Sylvia, a delightfully genteel and dotty lady of indeterminate age, given to making up dubious limericks, is quietly going mad in one room of a large rambling house where the view of the lawn in obscured by rampant wisteria.
Escaping from her real office-worker world, she spends her evenings conversing with blown-up photos of famous characters from classical ballets. The world- famous ballet dancer Alexander Karpovsky, whom she has seen perform 127 times, is featured in the four pictures we see: as the deceptive and guilt-wracked Albrecht with the now ghostly Giselle; as the magician Herr Drosselmeyer (from The Nutcracker); as the would-be controlling Widow Simone (La Fille Mal Gardee); as Petrouchka, the harlequin puppet with a human heart, unable to escape the control of his creator.

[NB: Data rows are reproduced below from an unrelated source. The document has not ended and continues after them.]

Relaxed structures from a DFT study of Ni on Sn's site in SnO2 (P42/mnm)

They can include metastable forms and reference structures, such as a clean host or a free molecule. Learned potentials proposed many of the starting structures, and made any amorphous part.

A periodic cell (NiO48Sn23, charge -2, atomic moments summing to 2 μB), relaxed in r2SCAN:
72
Lattice="9.5187 0 0 0 9.5187 0 0 0 9.6027" pbc="T T T"
O 3.837 0.917 1.605
O 8.591 0.927 1.606
Sn 2.343 2.342 1.575
Sn 7.177 2.343 1.595
O 0.919 3.838 1.605
O 5.697 3.823 1.601
O 3.824 5.695 1.603
O 8.602 5.682 1.605
Sn 2.345 7.175 1.594
Sn 7.177 7.176 1.575
O 0.931 8.59 1.609
O 5.683 8.601 1.605
Sn 0.001 0 3.15
Sn 4.76 0 3.2
O 1.464 1.465 3.218
O 6.196 1.466 3.21
O 3.302 3.3 3.183
O 8.055 3.323 3.209
Sn 0.001 4.76 3.2
Sn 4.761 4.758 3.186
O 1.467 6.197 3.211
O 6.219 6.218 3.183
O 3.324 8.052 3.211
O 8.056 8.054 3.217
O 3.839 0.926 4.8
O 8.6 0.919 4.8
Sn 2.39 2.389 4.8
Sn 7.15 2.369 4.798
O 0.928 3.839 4.8
O 5.684 3.837 4.8
O 3.837 5.682 4.799
O 8.593 5.68 4.8
Sn 2.371 7.149 4.802
Sn 7.131 7.13 4.8
O 0.921 8.6 4.8
O 5.682 8.593 4.8
Sn 0.001 0 6.45
Sn 4.76 0 6.4
O 1.464 1.465 6.382
O 6.196 1.467 6.389
O 3.302 3.3 6.416
O 8.053 3.322 6.389
Sn 0.001 4.759 6.4
Sn 4.76 4.76 6.413
O 1.466 6.196 6.39
O 6.218 6.218 6.416
O 3.325 8.053 6.39
O 8.056 8.054 6.382
O 3.837 0.917 7.994
O 8.59 0.929 7.991
Sn 2.343 2.342 8.024
Sn 7.176 2.344 8.005
O 0.919 3.837 7.995
O 5.696 3.824 7.997
O 3.824 5.695 7.998
O 8.601 5.681 7.994
Sn 2.344 7.176 8.005
Sn 7.177 7.176 8.024
O 0.929 8.592 7.993
O 5.684 8.602 7.995
Ni 0.001 0 9.601
Sn 4.76 0 9.601
O 1.452 1.452 9.601
O 6.18 1.479 9.602
O 3.311 3.309 9.601
O 8.042 3.339 9.601
Sn 0.001 4.76 9.601
Sn 4.76 4.76 9.602
O 1.479 6.18 9.601
O 6.21 6.21 9.601
O 3.341 8.04 9.601
O 8.069 8.066 9.601

A periodic cell (NiO48Sn23), relaxed in r2SCAN:
72
Lattice="9.5187 0 0 0 9.5187 0 0 0 9.6027" pbc="T T T"
O 8.645 0.868 1.474
O 0.878 8.651 1.474
O 3.826 0.914 1.599
Sn 2.332 2.332 1.589
Sn 7.169 2.351 1.576
O 0.917 3.828 1.598
O 5.692 3.828 1.59
O 3.828 5.69 1.59
O 8.603 5.691 1.599
Sn 2.353 7.168 1.576
Sn 7.188 7.188 1.588
O 5.694 8.606 1.598
Sn 0.002 -0.001 3.158
Sn 4.761 0 3.195
O 6.254 1.429 3.185
O 1.448 1.453 3.216
O 3.297 3.295 3.178
O 8.091 3.265 3.185
Sn 0.001 4.759 3.195
Sn 4.76 4.76 3.187
O 6.224 6.224 3.177
O 1.429 6.253 3.185
O 3.269 8.089 3.185
O 8.069 8.069 3.214
O 3.859 0.94 4.8
O 8.604 0.914 4.801
Sn 2.395 2.394 4.801
Sn 7.152 2.367 4.8
O 5.689 3.831 4.8
O 0.941 3.859 4.8
O 3.831 5.687 4.8
O 8.579 5.66 4.799
Sn 7.126 7.125 4.799
Sn 2.368 7.152 4.799
O 0.916 8.605 4.799
O 5.663 8.579 4.801
Sn 0 -0.001 6.442
Sn 4.76 0 6.405
O 1.451 1.449 6.385
O 6.252 1.43 6.415
O 3.297 3.295 6.422
O 8.091 3.266 6.415
Sn 0.001 4.76 6.405
Sn 4.76 4.759 6.413
O 6.224 6.224 6.421
O 1.43 6.254 6.415
O 3.268 8.089 6.414
O 8.071 8.065 6.385
O 3.826 0.914 8.002
Sn 2.332 2.332 8.011
Sn 7.168 2.351 8.024
O 0.916 3.828 8.001
O 5.692 3.828 8.009
O 3.828 5.691 8.009
O 8.603 5.69 8.002
Sn 2.352 7.168 8.023
Sn 7.188 7.187 8.012
O 5.694 8.605 8.001
O 8.644 0.87 8.124
O 0.878 8.65 8.125
Ni 0.001 0 9.601
Sn 4.76 0 9.601
O 1.361 1.369 9.602
O 6.189 1.473 9.602
O 3.265 3.263 9.601
O 8.049 3.328 9.601
Sn 0.001 4.76 9.601
Sn 4.76 4.759 9.601
O 1.472 6.191 9.601
O 6.254 6.256 9.601
O 3.332 8.046 9.601
O 8.161 8.147 9.601

A periodic cell (NiO48Sn23, atomic moments summing to 1.9 μB), relaxed in r2SCAN:
72
Lattice="9.5187 0 0 0 9.5187 0 0 0 9.6027" pbc="T T T"
O 1.465 6.199 0.001
O 3.323 8.053 0.001
O 8.649 0.868 1.475
O 0.888 8.634 1.493
O 3.83 0.916 1.599
Sn 2.356 2.356 1.587
Sn 7.167 2.352 1.577
O 0.92 3.834 1.598
O 5.696 3.825 1.596
O 3.828 5.69 1.599
O 8.603 5.688 1.599
Sn 2.361 7.159 1.586
Sn 7.164 7.164 1.586
O 5.688 8.601 1.599
Sn 4.76 0 3.197
O 6.255 1.426 3.184
O 1.452 1.455 3.205
O 3.3 3.297 3.187
O 8.095 3.264 3.183
Sn 0.001 4.759 3.197
Sn 4.763 4.757 3.189
O 1.432 6.247 3.193
O 6.222 6.221 3.187
O 3.274 8.086 3.193
O 8.066 8.066 3.205
Sn 0.004 9.515 3.16
O 3.857 0.94 4.799
O 8.605 0.914 4.797
Sn 2.387 2.386 4.8
Sn 7.151 2.369 4.795
O 5.689 3.831 4.8
O 0.942 3.857 4.801
O 3.831 5.687 4.8
O 8.579 5.662 4.799
Sn 2.37 7.15 4.804
Sn 7.134 7.133 4.8
O 0.916 8.605 4.802
O 5.664 8.579 4.801
Sn 4.76 0 6.403
Sn 9.516 0.004 6.439
O 6.246 1.433 6.406
O 1.454 1.453 6.394
O 3.299 3.298 6.413
O 8.088 3.272 6.406
Sn 0.001 4.76 6.403
Sn 4.758 4.762 6.41
O 6.22 6.222 6.413
O 1.426 6.255 6.416
O 3.266 8.093 6.416
O 8.069 8.064 6.394
O 3.833 0.918 8.001
Sn 2.357 2.355 8.013
Sn 7.16 2.359 8.012
O 0.918 3.83 8.001
O 5.692 3.828 8.001
O 3.825 5.694 8.003
O 8.6 5.685 8.001
Sn 2.353 7.167 8.024
Sn 7.165 7.163 8.013
O 5.691 8.603 8.001
O 8.633 0.885 8.107
O 0.872 8.651 8.124
Ni 0.001 0 9.601
Sn 4.761 0 9.601
O 1.416 1.417 9.601
O 6.198 1.466 9.598
O 3.296 3.294 9.601
O 8.055 3.32 9.598
Sn 0.001 4.759 9.601
Sn 4.76 4.759 9.601
O 6.225 6.225 9.601
O 8.104 8.101 9.601

A periodic cell (NiO48Sn23, charge +2), relaxed in r2SCAN:
72
Lattice="9.5187 0 0 0 9.5187 0 0 0 9.6027" pbc="T T T"
O 3.227 3.205 0.006
O 1.427 6.245 0.035
O 1.444 0.663 0.528
O 1.083 8.989 1.29

Relaxed structures: Aea2 Si2CN4(100) on Fm-3m BaS(100)

3 cells of Si2CN4(100) on 5 of BaS(100), with [013] along [01-3]; the film is strained by +2.5% and −1.5% in the plane and −1.2% along its normal. The learned potential PET-MAD placed the film on the substrate, for up to three pairs of terminations. DFT then relaxed up to 6 Å on each side of the interface, with the rest of the substrate held and the rest of the film rigid, and the same atoms of each slab alone.

The interface (30 Ba, 21 C, 84 N, 30 S and 42 Si atoms), relaxed in r2SCAN+rVV10:
207
Lattice="4.517 9.034 0 -9.034 4.517 0 0 0 50.4" pbc="T T F"
Ba -2.255 2.259 7.345
Ba -6.772 6.776 7.345
Ba -2.255 6.776 7.345
Ba 2.262 6.776 7.345
Ba -2.255 11.293 7.345
S -9.032 4.519 7.351
S -4.515 4.519 7.351
S 0.002 4.519 7.351
S -4.515 9.036 7.351
S 0.002 9.036 7.351
S -2.257 2.264 10.477
Ba -9.03 4.521 10.485
Ba -4.513 4.521 10.485
Ba 0.004 4.521 10.485
S -6.774 6.781 10.477
S -2.257 6.781 10.477
S 2.26 6.781 10.477
Ba -4.513 9.038 10.485
Ba 0.004 9.038 10.485
S -2.257 11.298 10.477
S 0 0 13.693
Ba -2.259 2.259 13.693
S -4.517 4.517 13.693
S 0 4.517 13.693
Ba -6.775 6.776 13.693
Ba -2.259 6.776 13.693
Ba 2.259 6.776 13.693
S -4.517 9.034 13.693
S 0 9.034 13.693
Ba -2.258 11.293 13.693
Ba 0 0 16.887
S -2.259 2.259 16.887
Ba -4.517 4.517 16.887
Ba 0 4.517 16.887
S -6.775 6.776 16.887
S -2.259 6.776 16.887
S 2.259 6.776 16.887
Ba -4.517 9.034 16.887
Ba 0 9.034 16.887
S -2.258 11.293 16.887
S 0.032 9.019 19.931
S -4.542 4.516 20.048
Ba -2.212 2.268 20.061
Ba -6.758 6.764 20.118
Ba -2.281 6.769 20.076
Ba 2.262 6.793 20.088
Ba -2.305 11.303 20.051
S -9.028 4.525 20.194
S 0.076 4.53 20.16
S -4.588 9.038 20.198
Ba -0.153 9.159 23.011
S -2.153 2.196 23.114
S -2.267 6.781 23.123
S -2.378 11.321 23.092
Ba -4.387 4.349 23.249
Ba -0.115 4.536 23.439
Ba -4.467 9.086 23.527
Ba -8.938 4.565 23.552
S -6.61 6.786 23.579
S 2.082 7.023 23.694
N 1.757 4.701 25.515
N 0.183 9.22 25.536
N -5.619 4.712 25.576
Si -5.912 6.346 25.616
Si 1.854 6.341 25.75
N -4.448 7.306 25.885
C -3.303 7.523 26.243
N -0.589 3.371 26.328
N -3.562 12.523 26.366
C -1.657 2.837 26.527
N 3.284 6.965 26.538
C -4.643 11.972 26.473
N -2.185 7.846 26.587
Si -0.494 8.159 26.633
Si 0.352 10.477 26.578
N -2.761 2.36 26.708
Si 1.106 3.742 26.695
Si -6.37 3.759 26.694
N -7.084 6.773 26.849
N 0.463 6.765 26.828
N -1.098 11.291 27.004
N -0.144 9.227 28.135
N -6.346 4.516 28.276
N 1.156 4.501 28.266
Si -7.203 5.983 28.385
Si 0.301 5.98 28.377
Si -1.29 10.526 28.528
N 0.172 1.223 28.766
N -1.354 5.727 28.759
C -2.48 5.31 28.922
C -0.932 0.784 28.97
C -4.008 9.739 29.028
N -2.847 10.091 28.975
N -3.621 4.939 29.088
N -5.165 9.425 29.093
N 2.458 9.427 29.176
Si -5.129 4.201 29.437
Si -6.674 8.681 29.436
Si 0.947 8.716 29.445
N -4.973 2.502 29.636
N -6.472 6.994 29.595
N 1.034 7.009 29.584
N -5.75 4.738 30.951
N 1.778 4.738 30.951
N 0.272 9.255 30.951
Si -5.911 6.435 31.132
Si 1.617 6.435 31.132
Si 0.112 10.952 31.132
N -2.85 2.548 31.493
N -4.355 7.065 31.493
N 3.173 7.065 31.493
C -1.757 3.047 31.633
C -3.262 7.564 31.633
C -4.768 12.081 31.633
N -0.687 3.604 31.762
N -2.192 8.121 31.762
N -3.698 12.638 31.762
Si -6.54 3.744 32.123
Si 0.989 3.744 32.123
Si -0.517 8.261 32.123
N -7.143 6.802 32.295
N 0.385 6.802 32.295
N -1.121 11.319 32.295
N -6.392 4.545 33.657
N 1.136 4.545 33.657
N -0.37 9.062 33.657
Si -7.292 6.003 33.828
Si 0.237 6.003 33.828
Si -1.269 10.52 33.828
N 0.062 1.351 34.178
N -1.444 5.869 34.178
N -2.949 10.386 34.178
C -1.016 0.806 34.314
C -2.522 5.323 34.314
C -4.028 9.84 34.314
N -3.613 4.828 34.458
N -5.119 9.345 34.458
N 2.409 9.345 34.458
Si -5.158 4.179 34.814
Si -6.663 8.696 34.814
Si 0.865 8.696 34.814
N -6.501 7 34.995
N 1.027 7 34.995
N -0.479 11.517 34.995
N -5.75 4.738 36.335
N 1.778 4.738 36.335
N 0.272 9.255 36.335
Si -5.911 6.435 36.516
Si 1.617 6.435 36.516
Si 0.112 10.952 36.516
N -2.85 2.548 36.876
N -4.355 7.065 36.876
N 3.173 7.065 36.876
C -1.757 3.047 37.016
C -3.262 7.564 37.016
C -4.768 12.081 37.016
N -0.687 3.604 37.145
N -2.192 8.121 37.145
N -3.698 12.638 37.145
Si -6.54 3.744 37.507
Si 0.989 3.744 37.507
Si -0.517 8.261 37.507
N -7.143 6.802 37.678
N 0.385 6.802 37.678
N -1.121 11.319 37.678
N -6.378 4.551 39.029
N 1.151 4.552 39.029
N -0.355 9.069 39.029
Si -7.273 6.006 39.21
Si 0.255 6.006 39.21
Si -1.25 10.523 39.21
N 0.106 1.224 39.591
N -1.4 5.74 39.591
N -2.906 10.257 39.591
C -1.018 0.803 39.748
C -2.524 5.32 39.748
C -4.029 9.837 39.748
N -3.666 4.961 39.917
N -5.171 9.478 39.917
N 2.357 9.478 39.917
Si -5.163 4.2 40.215
Si -6.669 8.717 40.215
Si 0.86 8.717 40.215
N -4.999 2.498 40.379
N -6.504 7.015 40.379
N 1.024 7.015 40.379
N -5.884 4.724 41.724
N 1.644 4.724 41.724
N 0.138 9.241 41.724
Si -6.108 6.412 41.995
Si 1.42 6.412 41.995
Si -0.086 10.929 41.995
N -3.045 2.561 42.383
C -1.94 3 42.437
N -4.551 7.078 42.383
N 2.977 7.078 42.383
C -3.445 7.517 42.437
C -4.951 12.034 42.437
Si -6.706 3.447 42.507
Si 0.822 3.447 42.507
N -0.839 3.542 42.476
Si -0.683 7.964 42.507
N -2.345 8.059 42.476
N -3.851 12.576 42.476
N -7.349 6.721 43.065
N 0.179 6.721 43.065
N -1.326 11.238 43.065

The strained slab of Aea2 Si2CN4(100) alone (21 C, 84 N and 42 Si atoms), relaxed in r2SCAN+rVV10:
147
Lattice="4.517 9.034 0 -9.034 4.517 0 0 0 30.72" pbc="T T F"
N -5.532 4.806 6.599
N 1.996 4.806 6.599
N 0.49 9.323 6.599
N -2.777 2.852 7.163
C -1.582 3.112 7.225
Si -5.567 6.32 7.15
Si 1.962 6.32 7.151
N -4.283 7.369 7.163
N 3.246 7.369 7.163
C -3.088 7.629 7.225
Si 0.456 10.837 7.151
C -4.593 12.146 7.225
N -0.432 3.429 7.285
N -1.938 7.946 7.285
N -3.443 12.463 7.285
Si -6.318 3.816 7.683
Si 1.21 3.816 7.683
Si -0.296 8.333 7.683
N -6.976 6.854 7.96
N 0.552 6.854 7.96
N -0.953 11.371 7.96
N -6.364 4.54 9.294
N 1.164 4.54 9.294
N -0.342 9.057 9.294
Si -7.259 5.997 9.461
Si 0.269 5.997 9.461
Si -1.236 10.514 9.461
N 0.114 1.211 9.753
N -1.392 5.728 9.752
N -2.898 10.245 9.753
C -1.01 0.792 9.933
C -2.516 5.309 9.933
C -4.022 9.826 9.933
N -3.656 4.938 10.104
N -5.161 9.454 10.104
N 2.367 9.454 10.104
Si -5.158 4.189 10.475
Si -6.664 8.706 10.475
Si 0.864 8.706 10.475
N -6.504 7.006 10.655
N 1.024 7.006 10.655
N -0.482 11.523 10.655
N -5.76 4.742 11.996
N 1.769 4.742 11.996
N 0.263 9.259 11.996
Si -5.92 6.439 12.177
Si 1.608 6.439 12.177
Si 0.103 10.956 12.177
N -2.859 2.553 12.537
N -4.364 7.07 12.537
N 3.164 7.07 12.537
C -1.766 3.051 12.678
C -3.271 7.568 12.678
C -4.777 12.085 12.678
N -0.696 3.608 12.806
N -2.202 8.125 12.806
N -3.707 12.642 12.806
Si -6.548 3.748 13.168
Si 0.98 3.748 13.168
Si -0.526 8.265 13.168
N -7.152 6.806 13.339
N 0.376 6.806 13.339
N -1.13 11.323 13.339
N -6.401 4.55 14.701
N 1.127 4.55 14.701
N -0.379 9.067 14.701
Si -7.301 6.008 14.873
Si 0.227 6.008 14.873
Si -1.278 10.525 14.873
N 0.053 1.356 15.222
N -1.453 5.873 15.222
N -2.958 10.39 15.222
C -1.025 0.81 15.359
C -2.531 5.327 15.359
C -4.037 9.844 15.359
N -3.622 4.832 15.502
N -5.128 9.349 15.502
N 2.4 9.349 15.502
Si -5.167 4.183 15.858
Si -6.673 8.7 15.858
Si 0.856 8.7 15.858
N -6.51 7.004 16.04
N 1.018 7.004 16.04
N -0.487 11.521 16.04
N -5.76 4.742 17.379
N 1.769 4.742 17.379
N 0.263 9.259 17.379
Si -5.92 6.439 17.56
Si 1.608 6.439 17.56
Si 0.103 10.956 17.56
N -2.859 2.553 17.92
N -4.364 7.07 17.92
N 3.164 7.07 17.92
C -1.766 3.051 18.061
C -3.271 7.568 18.061
C -4.777 12.085 18.061
N -0.696 3.608 18.19
N -2.202 8.125 18.19
N -3.707 12.642 18.19
Si -6.548 3.748 18.551
Si 0.98 3.748 18.551
Si -0.526 8.265 18.551
N -7.152 6.806 18.722
N 0.376 6.806 18.722
N -1.13 11.323 18.722
N -6.387 4.556 20.074
N 1.142 4.556 20.074
N -0.364 9.073 20.074
Si -7.282 6.01 20.254
Si 0.246 6.01 20.254
Si -1.26 10.527 20.254
N 0.097 1.228 20.636
N -1.409 5.745 20.636
N -2.915 10.262 20.636
C -1.027 0.807 20.792
C -2.533 5.324 20.792
C -4.038 9.841 20.792
N -3.675 4.965 20.962
N -5.18 9.482 20.962
N 2.348 9.482 20.962
Si -5.172 4.204 21.26
Si -6.678 8.721 21.26
Si 0.851 8.721 21.26
N -6.513 7.02 21.424
N 1.015 7.02 21.424
N -0.491 11.537 21.424
N -5.893 4.728 22.768
N 1.635 4.728 22.768
N 0.129 9.245 22.768
Si -6.117 6.416 23.039
Si 1.411 6.416 23.039
Si -0.095 10.933 23.039
N -3.054 2.565 23.427
N -4.56 7.082 23.427
N 2.968 7.082 23.427
C -1.948 3.005 23.481
N -0.848 3.546 23.52
C -3.454 7.521 23.481
N -2.354 8.063 23.52
C -4.96 12.039 23.481
N -3.86 12.58 23.52
Si -6.715 3.452 23.551
Si 0.813 3.452 23.551
Si -0.692 7.969 23.551
N -7.358 6.726 24.109
N 0.17 6.726 24.109
N -1.335 11.242 24.109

Sylvia's fantasy world is confirmed with Karpovsky (Sir Jon Trimmer, on loan from the Royal NZ Ballet) materialises. Although shocked and fearful, she does allow him to teach her, among other things, the pas de deux from Giselle.
The play uses fantasy to take us into a profoundly moving reality of great emotional depth, the Petrouchkan theme of raging against a controlling God we no longer trust is central, and overall it informs, educates, entertains and finally inspires.
In this limbo between fantasy and reality, questions of dependence and independence, sanity and insanity, and an individual's power over life and death, are thoroughly explored.
An epilogue in which Sylvia recounts how she saved her niece from drowning is uplifting in every sense, not least because it brings together all the elements in a powerful resolution.
As Sylvia, Helen Moulder extends herself in every dimension with great emotional integrity and sure performance sensibility. In challenging herself, she challenges us to share her journey and delivers the kind of rewards that only live theatre can offer.
In the silent (but for one word) role of the fictional Karpovsky, Jon Trimmer is amiable in repose, stern and dismissive when he needs to be and a delight to observe when he comes alive as a dancer.